Rob 'Commander' Pike

unread,
Feb 29, 2012, 4:17:26 AM2/29/12
to minux, Mike Rosset, Andrew Gerrand, golang-nuts, Henrik Johansson, Kyle Lemons
Let's just get rid of files altogether. They always have the wrong contents. Make everything dynamic. The computer should just do what I want without me having to write anything down. Commands can go, too. Stupid things.

-rob

Mike Rosset

unread,
Feb 29, 2012, 4:24:08 AM2/29/12
to minux, Andrew Gerrand, golang-nuts, Henrik Johansson, Kyle Lemons
> Also note, on some OS-Arch combinations (Linux/ARM), we simply can't provide
> a universal
> compiler binary which can be run on every possible platforms.
> soft/hard floating point, arm/thumb, oabi/eabi, different dynamic linker,
> different libc, etc.

Yes, and some Linux/ARM systems do not even have bash, ie andriod.
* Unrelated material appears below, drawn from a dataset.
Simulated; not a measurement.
{"formula": "CuBr", "space_group": "F-43m", "property": "the optical frequencies, with the atoms that move in each", "method": {"name": "lattice dynamics at Γ, starting from the crystal as relaxed in r²SCAN-L", "program": "VASP 6.6.1", "run_in": "r²SCAN-L", "as_run": ["VASP calculated the vibrations at Γ from displacements in r²SCAN-L, for the relaxed crystal."], "in_general": "The harmonic frequencies at the zone centre of the primitive cell are calculated in the ground state's own method and magnetic order, for a metal or an insulator. They leave out the longitudinal shift, anharmonicity and the rest of the zone, so they can't show that a crystal is stable. Against 15 or more crystals' measurements, r²SCAN's and HSE06's highest frequency was typically 2 or 3% off, more if soft. Our DFT code gives the force constants, or VASP the forces on displaced atoms, from which our own scripts take them. The scripts impose the crystal's symmetry and the acoustic sum rule, and find the modes."}, "notes": ["VASP calculated the vibrations at Γ from displacements in r²SCAN-L, for the relaxed crystal."], "values": {"lowest_optical_vibration_at_Γ_in_cm⁻¹": 126, "highest_vibration_at_Γ_without_the_longitudinal_shift_in_cm⁻¹": 126}, "structure": {"cell": {"a": 5.674}, "sites": [["Cu", "4a", 0, 0, 0], ["Br", "4c", 0.25, 0.25, 0.25]], "relaxed_in": "r²SCAN-L", "starting_structure": "a measured one from the Crystallography Open Database"}, "notes_on_the_results": {"notes": ["Optical vibrations at Γ in cm⁻¹: 126 (×3). Its kinetic energy is 56% Cu and 44% Br. In a polar crystal these are the transverse frequencies.", "Each element's frequency in cm⁻¹, if one of its atoms moved in every primitive cell, all in step, with the other atoms held, as a root mean square over sites and directions: Cu 94 and Br 84. The root mean square of all the frequencies at Γ, with the three acoustic ones as zero, is 89 cm⁻¹."]}, "run_times": {"this_calculation": ["VASP, r²SCAN-L forces in one displaced cell for Γ phonons, 2 runs (2 atoms, 9×9×9 k-mesh): 53 to 58 s each on 16 vCPUs (AMD EPYC)."]}}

I
do think decoupling bootstrapping with bash, vs building from hg
without bash and Go1 would make build on windows alot easier even if
required you to install Go1 binaries. But all that is offtopic and
just a use case.

My real point is that I much rather be coding things in Go where
possible vs bash,bat,ruby,python and have the convenience of a
shebang. But all in all I can use go run, or a shell wrapper to go
run, in those cases so I wont press the issue.

minux

unread,
Feb 29, 2012, 4:29:47 AM2/29/12
to Mike Rosset, Andrew Gerrand, golang-nuts, Henrik Johansson, Kyle Lemons
On Wed, Feb 29, 2012 at 5:24 PM, Mike Rosset <mike....@gmail.com> wrote:
> Also note, on some OS-Arch combinations (Linux/ARM), we simply can't provide
> a universal
> compiler binary which can be run on every possible platforms.
> soft/hard floating point, arm/thumb, oabi/eabi, different dynamic linker,
> different libc, etc.

Yes, and some Linux/ARM systems do not even have bash, ie andriod. I
do think decoupling bootstrapping with bash, vs building from hg
without bash and Go1 would make build on windows alot easier even if
Why? To build on Windows, you only need a C compiler (mingw) and hg, and
no Unix utility is needed.
Even if we replaced run.bash/make.bash, etc., with Go scripts, we still have
gc which is written in C, not Go.

Joseph Poirier

unread,
Feb 29, 2012, 4:31:39 AM2/29/12
to Rob 'Commander' Pike, minux, Mike Rosset, Andrew Gerrand, golang-nuts, Henrik Johansson, Kyle Lemons
On Wed, Feb 29, 2012 at 3:17 AM, Rob 'Commander' Pike <r...@google.com> wrote:
> Let's just get rid of files altogether. They always have the wrong contents. Make everything dynamic. The computer should just do what I want without me having to write anything down. Commands can go, too. Stupid things.
>
> -rob
>

Candy Mountain Charlie... http://www.youtube.com/watch?v=JPONTneuaF4

Volker Dobler

unread,
Feb 29, 2012, 4:34:15 AM2/29/12
to golang-nuts
On Feb 29, 10:17 am, Rob 'Commander' Pike <r...@google.com> wrote:
> Let's just get rid of files altogether. They always have the wrong contents. Make everything dynamic. The computer should just do what I want without me having to write anything down. Commands can go, too. Stupid things.
>

That is just slightly exaggerated customer speak. You changed fronts?

Volker

Aram Hăvărneanu

unread,
Feb 29, 2012, 7:56:54 AM2/29/12
to Mike Rosset, Kyle Lemons, Henrik Johansson, golan...@googlegroups.com
>> Chicken and egg.  You have to start somewhere.  Bash exists and works well.
>
> Yes on unix, however tell that to the windows guys where we have
> all.bat and make.bat.

cmd.exe exists and works well.

What exactly are you trying to say?

--
Aram Hăvărneanu

Ian Lance Taylor

unread,
Feb 29, 2012, 9:46:26 AM2/29/12
to dlin, golan...@googlegroups.com
dlin <dli...@gmail.com> writes:

> To try to explain I like the idea to builtin shebang in Go (maybe after
> Go1).

Why not just use https://wiki.ubuntu.com/gorun ?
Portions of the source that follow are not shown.